God, its been so long. I have free time for once or else I would not be typing this. I would love to write a complete entry on the changes in my life that have occured and all the thoughts that stream into my mind every night for the past 3 months that have kept me restless through the night, but I dont have THAT much free time.
My life has dramatically changed from even last year to this year. More dramatically from 21-25 to right now at 27. Twenty-seven! Yes, I am 27 now. I'm in my upper 20's. And I FEEL like it. My voice seems to have become more womanly, my behavior, my disposition, and demeanor, or it seems to me. Everyone should ask themselves at least once in their adulthood when did you feel like you became a woman or a man. Ive asked myself many of times and have never gave it much thought and probably because I was not at that time feeling like a woman. At the ripe age of 27 I can now say I FEEL like a woman.

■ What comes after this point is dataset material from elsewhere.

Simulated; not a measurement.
{"material": "amorphous Si₅₈Al₄₂ oxynitride with 28% N", "family": "silicate glasses and oxynitrides", "design": {"base": "Si", "second": "Al", "second_percent": 42, "third": null, "third_percent": 0, "fourth": null, "fourth_percent": 0, "nitrogen": 28}, "nominal_atomic_percent": {"Al": 16.34, "N": 17.11, "O": 43.99, "Si": 22.57}, "method": "One cell of this glass, which learned potentials quenched from the melt and DFT then relaxed. One cell's values scatter about the glass's. Springs kept the hot anions from pairing. So fast a quench leaves more disorder than a real glass has, and the composition may really crystallise or unmix. VASP then calculated the cells in r²SCAN+rVV10 at one k-point, without spin. A cell counts as relaxed if no force is over 0.15 eV/Å. A learned potential proposes how the ions follow a strain or a field, and directions in which it slides are pinned. That can leave one cell's modulus a fifth too high. The moduli are Voigt's averages, an upper bound. Neighbours are counted within 1.32 times the cation's usual distance to its three nearest anions, and their means are over the cations. The mean bond length averages each kind of bond's median. The formation energy is from the elements' crystals and molecules, whose runs had their own cutoff and k-meshes, with no correction. The electrons' responses are plain r²SCAN's. The spectrum is of independent electrons on a finer mesh, with the empty bands raised by HSE06's shift. Tauc's line is fitted where α is 30,000 to 200,000 per cm, and no gap is given where it ends well below the cells' lowest transitions. The index is at 633 nm, from ε∞ in a finite field, with that spectrum's dispersion.", "check_against_measurements": {"summary": "Against measurements on dense films and bulk glasses of oxides and oxynitrides, this method's mean error, and its root-mean-square error in a change, were: density 1% low and 5% (45 cases); Young's modulus 18% low and 21% (29 cases); index 1% high and 3% (34 cases); dielectric constant κ 3% low and 37% (76 cases); Tauc gap 13% low and 23% (31 cases, and 1 with no value). Over amorphous materials of all sorts, they were 1% high and 2% for 50 bond lengths, and 1% high and 13% for 53 coordination numbers. No formation energy or thermal conductivity was compared.", "properties": {"density": {"bar": "met", "least_change_taken_as_resolved": "12%"}, "Young's modulus": {"bar": "missed, with an error in a change of 21% (23% among films), against a bar of 11% and 64% for predicting no change", "least_change_taken_as_resolved": "26%"}, "refractive index": {"bar": "missed, with an error in a change of 4.1% among films, against a bar of 3.5% and 19% for predicting no change", "least_change_taken_as_resolved": "7%"}, "dielectric constant κ": {"bar": "missed, with an error in a change of 37% (45% among films), against a bar of 15% and 90% for predicting no change", "least_change_taken_as_resolved": "45%"}, "Tauc gap": {"bar": "missed, with an error in a change of 23%, against a bar of 9% and 39% for predicting no change", "least_change_taken_as_resolved": "26%"}, "mean bond length": {"bar": "missed, with an error in a change of 2.7% among films, against a bar of 2% and 22% for predicting no change", "least_change_taken_as_resolved": "4%"}, "mean coordination number": {"bar": "missed, with an error in a change of 13% (15% among films), against a bar of 10% and 69% for predicting no change", "least_change_taken_as_resolved": "17%"}}}, "atoms_in_the_cell": {"Al": 17, "N": 17, "O": 44, "Si": 22}, "density_g_per_cm3": 2.899, "youngs_modulus_gpa": 146.722, "mean_coordination": 4.128, "mean_bond_length_angstrom": 1.736, "formation_energy_ev_per_atom": -2.453, "bulk_modulus_gpa": 105.569, "shear_modulus_gpa": 57.839, "failures": [], "structure_from_the_learned_potential": {"cubic_cell_side_angstrom": 10.519, "positions_angstrom": {"Al": [[5.642, 7.825, 4.479], [5.094, 1.576, 7.142], [6.557, 4.239, 2.692], [4.405, 0.367, 4.032], [2.085, 7.141, 7.032], [9.274, 5.67, 8.594], [1.208, 4.687, 0.11], [1.352, 1.501, 7.521], [1.026, 4.207, 6.175], [9.2, 8.635, 8.12], [3.298, 8.599, 5.23], [8.7, 0.837, 7.194], [3.257, 2.651, 4.98], [4.045, 0.423, 9.856], [3.472, 4.917, 1.412], [5.285, 7.474, 7.327], [6.722, 0.686, 0.967]], "N": [[10.018, 8.707, 9.891], [2.751, 9.666, 9.696], [0.091, 9.806, 4.279], [4.866, 5.655, 7.181], [2.971, 4.47, 10.235], [1.711, 10.314, 6.975], [10.119, 1.7, 7.96], [7.033, 2.985, 3.946], [9.481, 9.604, 6.468], [8.999, 6.965, 7.33], [8.513, 2.076, 5.729], [3.897, 1.915, 0.362], [8.626, 7.637, 4.497], [3.564, 8.264, 7.189], [4.392, 2.939, 8.178], [4.052, 6.966, 4.845], [8.332, 10.212, 8.865]], "O": [[5.815, 0.081, 10.022], [5.974, 7.18, 0.423], [4.168, 0.277, 8.025], [6.17, 4.438, 9.283], [9.809, 5.696, 3.014], [4.147, 6.333, 2.015], [10.003, 0.862, 0.504], [4.451, 1.445, 5.495], [10.482, 4.391, 7.661], [8.034, 6.397, 9.606], [8.363, 7.209, 1.631], [4.008, 8.833, 1.299], [1.464, 8.089, 5.647], [6.171, 8.614, 8.301], [7.932, 9.984, 0.981], [7.128, 2.326, 0.376], [8.587, 3.864, 9.134], [0.046, 5.917, 9.981], [1.509, 9.429, 1.767], [3.968, 4.2, 4.905], [0.796, 4.192, 4.449], [7.785, 10.382, 4.419], [0.964, 1.214, 2.681], [4.863, 3.758, 2.049], [1.635, 4.85, 1.927], [2.723, 10.015, 4.015], [1.065, 7.487, 8.311], [7.091, 5.753, 3.372], [6.646, 0.708, 7.44], [0.308, 3.327, 10.138], [1.88, 7.387, 0.34], [10.16, 3.31, 2.099], [2.273, 5.504, 6.42], [8.084, 5.049, 5.719], [8.796, 1.344, 2.756], [5.977, 8.154, 2.83], [6.364, 3.374, 6.736], [7.306, 4.799, 0.992], [1.899, 2.634, 6.174], [2.179, 1.994, 8.951], [3.478, 1.925, 3.293], [5.486, 0.935, 2.336], [4.925, 9.434, 4.882], [6.574, 7.385, 5.968]], "Si": [[6.656, 10.082, 8.663], [3.89, 5.567, 5.736], [0.352, 4.499, 2.954], [9.146, 10.075, 10.422], [5.028, 7.615, 1.675], [4.385, 2.154, 1.929], [7.292, 3.747, 10.189], [3.331, 2.963, 9.545], [8.995, 9.321, 4.762], [1.302, 10.217, 3.158], [8.472, 6.603, 3.129], [8.116, 6.708, 5.951], [10.131, 1.69, 1.908], [7.43, 6.515, 0.514], [5.413, 4.219, 7.852], [8.036, 1.533, 4.18], [2.948, 9.645, 7.989], [0.637, 9.516, 5.93], [10.078, 3.112, 8.76], [2.524, 8.86, 0.629], [0.604, 7.475, 9.853], [7.53, 3.493, 5.557]]}}, "structure_relaxed_by_dft": {"cubic_cell_side_angstrom": 10.495, "positions_angstrom": {"Al": [[5.636, 7.804, 4.454], [5.1, 1.583, 7.124], [6.523, 4.243, 2.693], [4.413, 0.367, 4.022], [2.071, 7.124, 7.007], [9.261, 5.649, 8.565], [1.2, 4.667, 0.126], [1.35, 1.492, 7.504], [1.028, 4.192, 6.171], [9.179, 8.615, 8.106], [3.287, 8.582, 5.204], [8.674, 0.84, 7.175], [3.248, 2.633, 4.97], [4.046, 0.41, 9.84], [3.466, 4.916, 1.414], [5.265, 7.454, 7.299], [6.722, 0.674, 0.987]], "N": [[10.006, 8.682, 9.871], [2.741, 9.638, 9.667], [0.087, 9.788, 4.262], [4.855, 5.64, 7.159], [2.959, 4.46, 10.221], [1.714, 10.289, 6.944], [10.096, 1.686, 7.947], [7.013, 2.981, 3.93], [9.454, 9.587, 6.45], [8.992, 6.952, 7.305], [8.497, 2.07, 5.712], [3.891, 1.901, 0.362], [8.602, 7.633, 4.485], [3.55, 8.243, 7.163], [4.384, 2.928, 8.172], [4.046, 6.948, 4.824], [8.313, 10.183, 8.854]], "O": [[5.81, 0.073, 10.015], [5.959, 7.18, 0.4], [4.175, 0.273, 8.01], [6.157, 4.432, 9.267], [9.787, 5.706, 3.008], [4.15, 6.332, 2.005], [9.977, 0.865, 0.497], [4.447, 1.438, 5.485], [10.46, 4.381, 7.65], [8.024, 6.374, 9.576], [8.343, 7.206, 1.616], [4.002, 8.84, 1.3], [1.455, 8.066, 5.618], [6.152, 8.585, 8.276], [7.926, 9.939, 0.996], [7.122, 2.311, 0.385], [8.568, 3.85, 9.119], [0.042, 5.891, 9.965], [1.496, 9.415, 1.755], [3.964, 4.179, 4.887], [0.776, 4.182, 4.454], [7.749, 10.366, 4.401], [0.962, 1.231, 2.675], [4.846, 3.754, 2.047], [1.636, 4.844, 1.943], [2.717, 9.995, 4.003], [1.072, 7.454, 8.302], [7.056, 5.758, 3.369], [6.642, 0.705, 7.421], [0.304, 3.304, 10.133], [1.885, 7.362, 0.354], [10.118, 3.322, 2.1], [2.268, 5.489, 6.397], [8.064, 5.032, 5.708], [8.77, 1.336, 2.74], [5.985, 8.155, 2.812], [6.341, 3.351, 6.723], [7.28, 4.796, 0.998], [1.896, 2.62, 6.163], [2.177, 1.98, 8.932], [3.464, 1.914, 3.288], [5.479, 0.926, 2.344], [4.918, 9.406, 4.864], [6.556, 7.365, 5.947]], "Si": [[6.638, 10.052, 8.649], [3.887, 5.55, 5.711], [0.347, 4.503, 2.958], [9.131, 10.041, 10.405], [5.025, 7.619, 1.662], [4.373, 2.146, 1.926], [7.274, 3.736, 10.176], [3.321, 2.957, 9.534], [8.966, 9.314, 4.746], [1.296, 10.205, 3.145], [8.445, 6.604, 3.119], [8.101, 6.693, 5.935], [10.105, 1.702, 1.896], [7.412, 6.505, 0.502], [5.394, 4.211, 7.839], [8.009, 1.538, 4.163], [2.948, 9.622, 7.962], [0.632, 9.494, 5.909], [10.056, 3.094, 8.75], [2.517, 8.844, 0.625], [0.609, 7.446, 9.841], [7.509, 3.479, 5.543]]}}, "run_times": ["melt and quench on the learned potential PET-MAD-S 1.6 (with VASP's single points, to correct its pressure), 6 runs (98 to 103 atoms): 3,475 to 7,009 s each on 4 vCPUs (AMD EPYC, Intel Xeon).", "r²SCAN+rVV10 relaxation in VASP, 6 runs (98 to 103 atoms): 217 to 721 s each on 16 vCPUs (AMD EPYC, Intel Xeon).", "r²SCAN response to a field in VASP, 4 runs (98 to 103 atoms): 490 to 1,828 s each on 16 vCPUs (AMD EPYC, Intel Xeon).", "r²SCAN+rVV10 force constants in VASP, 4 runs (98 to 103 atoms): 412 to 626 s each on 16 vCPUs (AMD EPYC).", "r²SCAN+rVV10 elastic constants in VASP, 6 runs (98 to 103 atoms): 525 to 1,063 s each on 16 vCPUs (AMD EPYC, Intel Xeon).", "HSE06 levels in VASP, 4 runs (98 to 103 atoms): 112 to 265 s each on 16 vCPUs (AMD EPYC, Intel Xeon).", "r²SCAN optical spectrum in VASP, 4 runs (98 to 103 atoms): 319 to 670 s each on 16 vCPUs (AMD EPYC, Intel Xeon)."]}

I have reflected on alot of my youth and can not believe the things I did or how I have acted. This is just a minor example; For instance, on my 27th birthday I went to Napa Valley. I have never had so much fun. And what did I do? I wasn't always talking, I didnt drink till I vomite, I didnt have 20 friends with me, and I didnt need anyone to 'hold my hand' ,figuratively speaking, as I went and did whatever I wanted to do. When I was 21 my idea wouldnt have been to go to Wine Country w/ 3 friends. It would have and was to get everyone and anyone I knew to go to some bar and drink till I puked. Now, I pose the question to myself, "How is THAT any fun?" But it's all a part of growth. I do NOT regret how I've spent my younger years partying. Besides, the past is the past and can't be changed. Would I have done things differently if I knew what I know now? Why, yes! I honestly could have BEEN a Court Reporter by the age of 20 making $65k a year and living a different life, but that's ok. It is ok because I am doing it NOW. In this moment I am taking the actions necessary to get to where I would like to be.

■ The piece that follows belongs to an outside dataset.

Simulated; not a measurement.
{"formula": "Ag2MnCr2S6", "space_group": "C2/m", "property": "orbital make-up of the electronic states", "method": {"name": "r²SCAN, with Löwdin's projections of the states", "program": "our DFT code", "known_error": "In our tests on 61 crystals, our DFT code and VASP agreed within 0.05 eV on a centre and 1 point on a share nine times in ten, but another choice of orbitals often changes a share by 10 to 60% of itself, and typically moves a centre by 0.1 eV, or by 0.3 for an early metal's d and 0.7 for a metal's p."}, "notes": ["Our DFT code projects the states on free atoms' orbitals, made orthogonal by Löwdin's method, and our own script averages over energy, so counts and shares are approximate.", "A shell's centre is the mean energy of the middle 80% of its filled states, over all its element's atoms, and its marks are the means around their 10% and 90% points. Its count includes its share of the bonds, so a formally empty shell has one too.", "Energies are from the valence-band top, and states are counted down to −12 eV, or −17 for Cr 3d and S 3p. A shell may have gaps between its marks, so its centre is a mean and needn't be a level. Weight in a distant band can pull a mark far out, and the centre too.", "The shares of the highest filled and the lowest empty state are means over any states that are degenerate with them. Those within 0.3 eV can differ, since a flatter band nearby can outweigh that state.", "The rest of the states lies in shells that aren't named, such as most elements' outer s, or in no orbital, as between the atoms. Most metals' empty p shells aren't projected on, so their neighbours' counts and shares take in part of that weight.", "The remaining notes are on the crystal's structure and ground state.", "A non-collinear magnetic order, of which none was calculated, may be lower.", "r²SCAN can choose the wrong magnetic order, or give one to a crystal that really has none."], "caution": "The crystal's structure or ground state is in some doubt; see the notes after the results.", "values": {"filled_shells": {"Ag 4d": {"electrons_per_atom": 9.8, "centre_eV": -3.69, "lower_mark_eV": -5.0, "upper_mark_eV": -2.5}, "Mn 3d": {"electrons_per_atom": 5.2, "centre_eV": -3.57, "lower_mark_eV": -5.1, "upper_mark_eV": -2.0}, "Cr 3d": {"electrons_per_atom": 4.7, "centre_eV": -2.21, "lower_mark_eV": -5.6, "upper_mark_eV": -0.6}, "S 3p": {"electrons_per_atom": 4.7, "centre_eV": -3.13, "lower_mark_eV": -5.5, "upper_mark_eV": -1.0}}, "shares_within_0.3_eV_of_the_valence_band_top_percent": {"S 3p": 73, "Cr 3d": 21, "Ag 4d": 2, "Mn 3d": 1, "the rest": 3}, "shares_within_0.3_eV_of_the_conduction_band_bottom_percent": {"S 3p": 47, "Mn 3d": 30, "Cr 3d": 9, "Ag 4d": 2, "the rest": 12}, "shares_of_the_highest_filled_state_percent": {"S 3p": 88, "Cr 3d": 7, "Ag 4d": 3, "the rest": 2}, "shares_of_the_lowest_empty_state_percent": {"S 3p": 32, "Mn 3d": 31, "Cr 3d": 15, "Ag 4d": 1, "the rest": 20}}, "structure": {"cell": {"a": 6.039, "b": 10.418, "c": 7.238, "beta": 98.15}, "sites": [["Ag", "4g", 0, 0.1524, 0], ["Mn", "2c", 0, 0, 0.5], ["Cr", "4h", 0, 0.3385, 0.5], ["S", "4i", 0.356, 0, 0.6825], ["S", "8j", 0.1337, 0.165, 0.3228]], "relaxed_in": "r²SCAN", "starting_structure": "a calculated one from the Alexandria database"}, "ground_state": {"method": "r²SCAN", "program": "our DFT code", "energy_above_hull_meV_per_atom": 35, "magnetic_order": "antiferromagnetic"}, "notes_on_the_results": {"notes": ["The remaining notes are on the crystal's structure and ground state.", "Without a U, the gap in r²SCAN of a compound with moments on an open d shell can be several times too narrow."]}, "run_times": {"this_property": ["Our DFT code, r²SCAN single point with density of states (22 atoms, 108 k-points, 484-point k-mesh for the density of states, spin-polarised): 78 s on 16 vCPUs (AMD EPYC)."]}}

So I spent my 27th birthday in complete peace and relaxation. Splurging $340 on myself for 4 hours in the resort spa- ALL BY MYSELF. 50 min tension massage, 50 minute European Facial, 50 Wine seed extract scrub and mud wrap with a massage, and all this while in the wineries caves! I was even served lunch with a large glass of Cabernet Sauvigion. *Not a fave btw.*
It was nothing short of wonderful!

Im not going to delve deeper into these new epiphanies in my life but I'd like to acknowledge the fact that change is GOOD. And I firmly stand by my belief that letting go of certain people and friends and lifestyles can be beneficial to ones own well-being. If you continue to act in a certain way, you will continue to get the same results. Change is goood. People dont just change. They change if the truely WANT to.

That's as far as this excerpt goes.